Falling electricity demand and the impact on nuclear projects – An interesting article

Published by mzconsultng on

 Today, Bruce Power announced that reduced operations to cope with reduced demand is the new short term reality.  See the following quote from the article linked here:

“Bruce Power officials say running at reduced capacity is the new reality for the nuclear plant for the foreseeable future, despite getting the green light to return a reactor to service after a 22-day shutdown due to a provincewide slump in energy use.

“This will have an impact on us, on our machines, our people — this is an ongoing situation that we’re going to have to work through,” Steve Cannon, a Bruce Power spokesman, said yesterday.

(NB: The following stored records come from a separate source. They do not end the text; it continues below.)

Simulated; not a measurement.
{"series": "Core levels of the products of the adsorption of the methylaluminium chlorides on bare NiSi(010), in the setting Pnma, whose b is the shortest axis", "what_changes": "the number of Cl", "about": "These values are gathered from the members' own records, and the series may have further members that aren't given here. A pair of members is compared in the methods that have both. The methods disagree on it if two put it in opposite orders, each by more than any stated margin, and it's otherwise too close to tell if one is within that margin. Signs are counted likewise. A percentage is null where the mean size is within the margin. Agreement between methods doesn't show that they're right.", "quantities": [{"quantity": "Al 2p3/2 binding energy from the Fermi level, in eV", "methods_and_checks": ["Plane-wave PAW DFT in VASP 6.6.1, as the difference of total energies with and without a core hole, corrected on a surface for the hole's periodic images. Each functional takes the same structure, which r²SCAN+rVV10 in our DFT code relaxed, mostly from a learned potential's proposal. Each element's binding energies are tied to one measured line, so the functionals' agreement on their size shows little, and it's their changes between members that test them. A member with unlike atoms of an element gives the sort that its note names. Outside metals each face has its own zero, its vacuum level, so a change of binding energy between faces includes that of their potentials, and spectra wouldn't show it as it stands. Members can differ in their site and coverage, and their own records have the known errors."], "members": [{"member": "AlMe3", "note": "2p3/2 of Al in C2H6Al, bonded to H and 2 C, and to 2 Ni of the surface; its sort is unchecked against measurements", "r²SCAN": 72.35, "RPBE": 72.39, "PBEsol": 72.36}, {"member": "AlMe2Cl", "note": "2p3/2 of Al in CH3AlCl, bonded to C and Cl, and to Ni and Si of the surface; its sort is unchecked against measurements", "r²SCAN": 72.84, "RPBE": 72.87, "PBEsol": 72.86}, {"member": "AlMeCl2", "note": "2p3/2 of Al in AlCl2, bonded to 2 Cl, and to 2 Si of the surface; its sort is unchecked against measurements", "r²SCAN": 73.07, "RPBE": 73.08, "PBEsol": 73.05}], "agreement": {"margin": 0.1, "all methods": {"on_each_member's_sign": {"agree": 3, "disagree": 0}, "on_each_pair's_order": {"agree": 3, "disagree": 0}}, "RPBE against r²SCAN": {"on_each_member's_sign": {"agree": 3, "disagree": 0}, "on_each_pair's_order": {"agree": 3, "disagree": 0}, "mean_difference": 0.0267, "mean_absolute_difference_as_percent_of_the_mean_size": 0.0, "mean_absolute_difference_in_changes_between_members_as_percent_of_their_mean_size": 4.2}, "PBEsol against r²SCAN": {"on_each_member's_sign": {"agree": 3, "disagree": 0}, "on_each_pair's_order": {"agree": 3, "disagree": 0}, "mean_difference": 0.00333, "mean_absolute_difference_as_percent_of_the_mean_size": 0.0, "mean_absolute_difference_in_changes_between_members_as_percent_of_their_mean_size": 5.6}}}, {"quantity": "shift of the named atom's line from the free molecule's, in eV", "methods_and_checks": ["Plane-wave PAW DFT in VASP 6.6.1, as the difference of total energies with and without a core hole, corrected on a surface for the hole's periodic images. Each functional takes the same structure, which r²SCAN+rVV10 in our DFT code relaxed, mostly from a learned potential's proposal. Each element's binding energies are tied to one measured line, so the functionals' agreement on their size shows little, and it's their changes between members that test them. A member with unlike atoms of an element gives the sort that its note names. Outside metals each face has its own zero, its vacuum level, so a change of binding energy between faces includes that of their potentials, and spectra wouldn't show it as it stands. Members can differ in their site and coverage, and their own records have the known errors."], "members": [{"member": "AlMe3", "note": "2p3/2 of Al in C2H6Al, bonded to H and 2 C, and to 2 Ni of the surface; counted from free AlMe3's Al bonded to 3 C; its sort is unchecked against measurements", "r²SCAN": -2.28, "RPBE": -2.36, "PBEsol": -2.22}, {"member": "AlMe2Cl", "note": "2p3/2 of Al in CH3AlCl, bonded to C and Cl, and to Ni and Si of the surface; counted from free AlMe2Cl's Al bonded to 2 C and Cl; its sort is unchecked against measurements", "r²SCAN": -2.89, "RPBE": -2.93, "PBEsol": -2.77}, {"member": "AlMeCl2", "note": "2p3/2 of Al in AlCl2, bonded to 2 Cl, and to 2 Si of the surface; counted from free AlMeCl2's Al bonded to C and 2 Cl; its sort is unchecked against measurements", "r²SCAN": -3.75, "RPBE": -3.74, "PBEsol": -3.6}], "agreement": {"margin": 0.1, "all methods": {"on_each_member's_sign": {"agree": 3, "disagree": 0}, "on_each_pair's_order": {"agree": 3, "disagree": 0}}, "RPBE against r²SCAN": {"on_each_member's_sign": {"agree": 3, "disagree": 0}, "on_each_pair's_order": {"agree": 3, "disagree": 0}, "mean_difference": -0.0367, "mean_absolute_difference_as_percent_of_the_mean_size": 1.5, "mean_absolute_difference_in_changes_between_members_as_percent_of_their_mean_size": 6.1}, "PBEsol against r²SCAN": {"on_each_member's_sign": {"agree": 3, "disagree": 0}, "on_each_pair's_order": {"agree": 3, "disagree": 0}, "mean_difference": 0.11, "mean_absolute_difference_as_percent_of_the_mean_size": 3.7, "mean_absolute_difference_in_changes_between_members_as_percent_of_their_mean_size": 6.1}}}, {"quantity": "C 1s binding energy from the Fermi level, in eV", "methods_and_checks": ["Plane-wave PAW DFT in VASP 6.6.1, as the difference of total energies with and without a core hole, corrected on a surface for the hole's periodic images. Each functional takes the same structure, which r²SCAN+rVV10 in our DFT code relaxed, mostly from a learned potential's proposal. Each element's binding energies are tied to one measured line, so the functionals' agreement on their size shows little, and it's their changes between members that test them. A member with unlike atoms of an element gives the sort that its note names. Outside metals each face has its own zero, its vacuum level, so a change of binding energy between faces includes that of their potentials, and spectra wouldn't show it as it stands. Members can differ in their site and coverage, and their own records have the known errors."], "members": [{"member": "AlMe3", "note": "1s of C in C2H6Al, bonded to 2 H and Al, and to Si of the surface; its sort is unchecked against measurements", "r²SCAN": 282.37, "RPBE": 282.47, "PBEsol": 282.58}, {"member": "AlMe2Cl", "note": "1s of C in CH3, bonded to 3 H, and to Si of the surface; its sort is unchecked against measurements", "r²SCAN": 283.51, "RPBE": 283.58, "PBEsol": 283.58}, {"member": "AlMeCl2", "note": "1s of C in CH3, bonded to 3 H, and to Si of the surface; its sort is unchecked against measurements", "r²SCAN": 283.2, "RPBE": 283.27, "PBEsol": 283.28}], "agreement": {"margin": 0.1, "all methods": {"on_each_member's_sign": {"agree": 3, "disagree": 0}, "on_each_pair's_order": {"agree": 3, "disagree": 0}}, "RPBE against r²SCAN": {"on_each_member's_sign": {"agree": 3, "disagree": 0}, "on_each_pair's_order": {"agree": 3, "disagree": 0}, "mean_difference": 0.08, "mean_absolute_difference_as_percent_of_the_mean_size": 0.0, "mean_absolute_difference_in_changes_between_members_as_percent_of_their_mean_size": 2.6}, "PBEsol against r²SCAN": {"on_each_member's_sign": {"agree": 3, "disagree": 0}, "on_each_pair's_order": {"agree": 3, "disagree": 0}, "mean_difference": 0.12, "mean_absolute_difference_as_percent_of_the_mean_size": 0.0, "mean_absolute_difference_in_changes_between_members_as_percent_of_their_mean_size": 12.3}}}, {"quantity": "shift from the substrate's own line, of a surface atom that the species has changed, in eV", "methods_and_checks": ["Plane-wave PAW DFT in VASP 6.6.1, as the difference of total energies with and without a core hole, corrected on a surface for the hole's periodic images. Each functional takes the same structure, which r²SCAN+rVV10 in our DFT code relaxed, mostly from a learned potential's proposal. Each element's binding energies are tied to one measured line, so the functionals' agreement on their size shows little, and it's their changes between members that test them. A member with unlike atoms of an element gives the sort that its note names. Outside metals each face has its own zero, its vacuum level, so a change of binding energy between faces includes that of their potentials, and spectra wouldn't show it as it stands. Members can differ in their site and coverage, and their own records have the known errors."], "members": [{"member": "AlMe3", "note": "2p3/2 of surface Ni bonded to H and 4 Si, and to Al of the species; its sort is unchecked against measurements", "r²SCAN": -0.39, "RPBE": -0.39, "PBEsol": -0.39}, {"member": "AlMe2Cl", "note": "2p3/2 of surface Ni bonded to 5 Si, and to Al of the species; its sort is unchecked against measurements", "r²SCAN": -0.44, "RPBE": -0.43, "PBEsol": -0.43}, {"member": "AlMeCl2", "note": "2p3/2 of surface Ni bonded to 4 Si, and to Cl of the species; its sort is unchecked against measurements", "r²SCAN": -0.98, "RPBE": -0.95, "PBEsol": -0.93}], "agreement": {"margin": 0.1, "all methods": {"on_each_member's_sign": {"agree": 3, "disagree": 0}, "on_each_pair's_order": {"agree": 2, "disagree": 0, "too_close_to_tell": 1}}, "RPBE against r²SCAN": {"on_each_member's_sign": {"agree": 3, "disagree": 0}, "on_each_pair's_order": {"agree": 2, "disagree": 0, "too_close_to_tell": 1}, "mean_difference": 0.0133, "mean_absolute_difference_as_percent_of_the_mean_size": 2.2, "mean_absolute_difference_in_changes_between_members_as_percent_of_their_mean_size": 5.1}, "PBEsol against r²SCAN": {"on_each_member's_sign": {"agree": 3, "disagree": 0}, "on_each_pair's_order": {"agree": 2, "disagree": 0, "too_close_to_tell": 1}, "mean_difference": 0.02, "mean_absolute_difference_as_percent_of_the_mean_size": 3.3, "mean_absolute_difference_in_changes_between_members_as_percent_of_their_mean_size": 8.5}}}, {"quantity": "Cl 2p3/2 binding energy from the Fermi level, in eV", "methods_and_checks": ["Plane-wave PAW DFT in VASP 6.6.1, as the difference of total energies with and without a core hole, corrected on a surface for the hole's periodic images. Each functional takes the same structure, which r²SCAN+rVV10 in our DFT code relaxed, mostly from a learned potential's proposal. Each element's binding energies are tied to one measured line, so the functionals' agreement on their size shows little, and it's their changes between members that test them. A member with unlike atoms of an element gives the sort that its note names. Outside metals each face has its own zero, its vacuum level, so a change of binding energy between faces includes that of their potentials, and spectra wouldn't show it as it stands. Members can differ in their site and coverage, and their own records have the known errors."], "members": [{"member": "AlMe2Cl", "note": "2p3/2 of Cl in CH3AlCl, bonded to Al, and to Ni of the surface; its sort is unchecked against measurements", "r²SCAN": 198.84, "RPBE": 198.86, "PBEsol": 198.88}, {"member": "AlMeCl2", "note": "2p3/2 of Cl in AlCl2, bonded to Al, and to Ni of the surface; its sort is unchecked against measurements", "r²SCAN": 198.54, "RPBE": 198.57, "PBEsol": 198.6}], "agreement": {"margin": 0.1, "all methods": {"on_each_member's_sign": {"agree": 2, "disagree": 0}, "on_each_pair's_order": {"agree": 1, "disagree": 0}}, "RPBE against r²SCAN": {"on_each_member's_sign": {"agree": 2, "disagree": 0}, "on_each_pair's_order": {"agree": 1, "disagree": 0}, "mean_difference": 0.025, "mean_absolute_difference_as_percent_of_the_mean_size": 0.0, "mean_absolute_difference_in_changes_between_members_as_percent_of_their_mean_size": 3.3}, "PBEsol against r²SCAN": {"on_each_member's_sign": {"agree": 2, "disagree": 0}, "on_each_pair's_order": {"agree": 1, "disagree": 0}, "mean_difference": 0.05, "mean_absolute_difference_as_percent_of_the_mean_size": 0.0, "mean_absolute_difference_in_changes_between_members_as_percent_of_their_mean_size": 6.7}}}]}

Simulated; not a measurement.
{"formula": "RaFeO2Br", "space_group": "Cmcm", "property": "refractive index and optical absorption", "method": {"name": "r²SCAN+U by independent particles, moved to HSE06's gap, without excitons, local fields, phonons or spin–orbit coupling", "program": "dft", "known_error": "We have no test on magnets, and in our tests on 54 other crystals with direct gaps over 1.2 eV, it missed the refractive index measured below the gap by 3% on average."}, "notes": ["The onsets share the error of HSE06's gap. In our tests on 44 magnetic insulators of 3d metals, HSE06 missed the measured gap, mostly an edge of absorption, by 0.7 eV on average, and was usually too wide.", "The remaining notes are on the crystal's structure and ground state.", "Nearly all the compounds of Ra from which the hull is built are copies of like elements' compounds, so a missing competing phase is likelier than usual.", "In our tests on oxides, the gap in r²SCAN with a U missed measured ones by 0.5 eV on average, and was about as often too wide as too narrow.", "r²SCAN+U can choose the wrong magnetic order, or give one to a crystal that really has none."], "caution": "Some of these results are doubtful; see the notes after them.", "values": {"refractive_index_at_long_wavelengths": 1.88, "electronic_permittivity": 3.55, "refractive_index_at_589_nm": 1.95, "refractive_index_at_589_nm_by_polarisation": {"along a": 1.95, "along b": 1.86, "along c": 2.03}, "birefringence_at_long_wavelengths": 0.143, "birefringence_at_589_nm": 0.173, "abbe_number": null, "onset_of_direct_absorption_at_1_per_μm_eV": 3.2, "onset_above_band_gap_eV": 1.46, "onset_of_direct_absorption_at_10_per_μm_eV": 3.58, "direct_absorption_at_589_nm_per_μm": 0.13, "efficiency_of_an_ideal_solar_cell_0.5_μm_thick_by_direct_absorption_percent": 5.6}, "structure": {"cell": {"a": 6.34, "b": 13.094, "c": 5.658}, "sites": [["Ra", "4c", 0, 0.1154, 0.25], ["Fe", "4c", 0, 0.5121, 0.25], ["O", "8e", 0.2894, 0, 0], ["Br", "4c", 0, 0.7239, 0.25]], "relaxed_in": "r²SCAN+U (U = 2.5 eV on Fe)", "starting_structure": "a guess, made by putting other elements into a known structure and scaling its cell"}, "ground_state": {"method": "r²SCAN+U", "program": "dft", "energy_above_hull_meV_per_atom": 198, "magnetic_order": "antiferromagnetic", "kind_of_order_is_decided_in_this_method": false}, "notes_on_the_results": {"notes": ["Every transition is moved up by 0.99 eV, which makes the least direct gap 1.74 eV, as in HSE06. That is also its band gap.", "The transition across r²SCAN+U's least direct gap is forbidden or nearly so: its Kane energy 2|p|²/m is under 0.01 eV. No transition at that point up to 3.0 eV higher has a mean Kane energy of 1 eV.", "Direct absorption that is under 1 per μm, but can still matter in a thick piece, begins at the least direct gap of 1.74 eV.", "Some polarisation reaches 1 per μm at 2.91 eV, but from 2.95 to 3.18 eV none does, and only at 4.11 eV do they all. By axis, it is first reached at 4.10 eV along a, 2.91 eV along b and 3.19 eV along c. In between, the strongest absorption falls back to 0.16 per μm, at 3.12 eV.", "Up to 9 eV, the mean ε₂, smoothed by 0.1 eV, has peaks of 0.93 at 3.6 eV, 2.3 at 4.7 eV and 3.0 at 6.3 eV.", "Light of 589 nm lies above the direct gap, so the index there is the real part of a complex one, which we haven't tested and which can change fast with the wavelength. The mean index rises by 0.0485 from 656 to 486 nm, for an Abbe number of 19.5, which doesn't count, since the crystal absorbs at or near those wavelengths.", "Sunlight (AM1.5G) offers 21.4 mA/cm² above the band gap of 1.74 eV, of which a film 500 nm thick on a mirror, with no reflection at its front, absorbs 4.3. With only the radiative loss of a perfect absorber with that gap, a film's efficiency would be 5.6%. That is as uncertain as the absorption near the edge.", "The shift exceeds the gap that it corrects, so the strength of the absorption near the edge is uncertain. Where that absorption is strong, the index is uncertain too, even at long wavelengths. In a magnet one shift for all transitions is crude, and those within an ion's own shell, which colour many such crystals, are missing.", "A weaker band lies below the main absorption, and the onset at 1 per μm may be either's.", "The remaining notes are on the crystal's structure and ground state.", "The magnetic order is undecided, since the lowest states are too close to rank with confidence."]}, "run_times": {"this_property": ["HSE06 single point with band energies (20 atoms, 8 k-points, bands at 4 k-points, spin-polarised): 27 s on 32 vCPUs (Intel Xeon).", "r²SCAN+U single point with independent-particle optics, 2 runs (20 atoms, 80 k-points, spin-polarised): 43 s (1 k-point for the optics, 70 empty bands) and 58 min (127 empty bands, k·p interpolation between the k-points) on 16 vCPUs (Intel Xeon).", "Together these used 16 vCPU-hours."]}}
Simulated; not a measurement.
{"formula": "CaIn7", "space_group": "Fm-3m", "property": "Bader charges", "method": {"name": "r²SCAN, with Bader's analysis of the density", "program": "our DFT code", "known_error": "In our tests on over 100 crystals, our DFT code's and VASP's mean charges of an element differed by 0.01 e in the median, and by about 0.3 e at most, in perchlorates, where our DFT code's match a calculation with all the electrons."}, "notes": ["Sites are numbered by element in the order of the structure's list, and are given only where an element's atoms differ by 0.05 e or more.", "A Bader charge is not an oxidation state: in a salt it's usually smaller, and in an alloy it also counts how the atoms share the space.", "Our own script averages the atoms' charges, and gives any maximum of the density on a bond between two like atoms of a non-metal or metalloid to those atoms.", "Electrons between the atoms, as in an electride, count as an atom's unless the density has a maximum there."], "structure": {"cell": {"a": 9.424}, "sites": [["Ca", "4a", 0, 0, 0], ["In", "4b", 0.5, 0.5, 0.5], ["In", "24d", 0, 0.25, 0.25]], "relaxed_in": "r²SCAN", "starting_structure": "a calculated one from the Alexandria database"}, "values": {"mean_charges_e": {"Ca": 1.3, "In": -0.19}, "charges_of_unlike_sites_e": {"In1": 0.01, "In2": -0.22}, "mean_basin_volumes_Å3": {"Ca": 14.7, "In": 27.8}}, "ground_state": {"method": "r²SCAN", "program": "our DFT code", "energy_above_hull_meV_per_atom": 31, "magnetic_order": "none"}, "run_times": {"this_property": ["Our DFT code, r²SCAN single point with Bader charges (8 atoms, 432 k-points): 9 s on 4 vCPUs (AMD EPYC)."]}}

“At the end of the year we are going to take stock of this year and determine exactly how big the impact has been on our business plan . . . when we compare it to what we expected the market to look like, what we expected our generation output to be and what we expected our revenues to be.””

Hard to imagine but true.  In the short term, demand in Ontario has fallen to the extent that baseload generation has been affected.  It will be interesting to see how long it takes to recover and the extent of the recovery in demand.  How much of the reduction is due to the economy and how much due to successful conservation?  And if the economy, is there permanent structural change?

Thought this was worth adding after last week’s entry.  Would really like to hear from others about what is going on in their jurisdictions.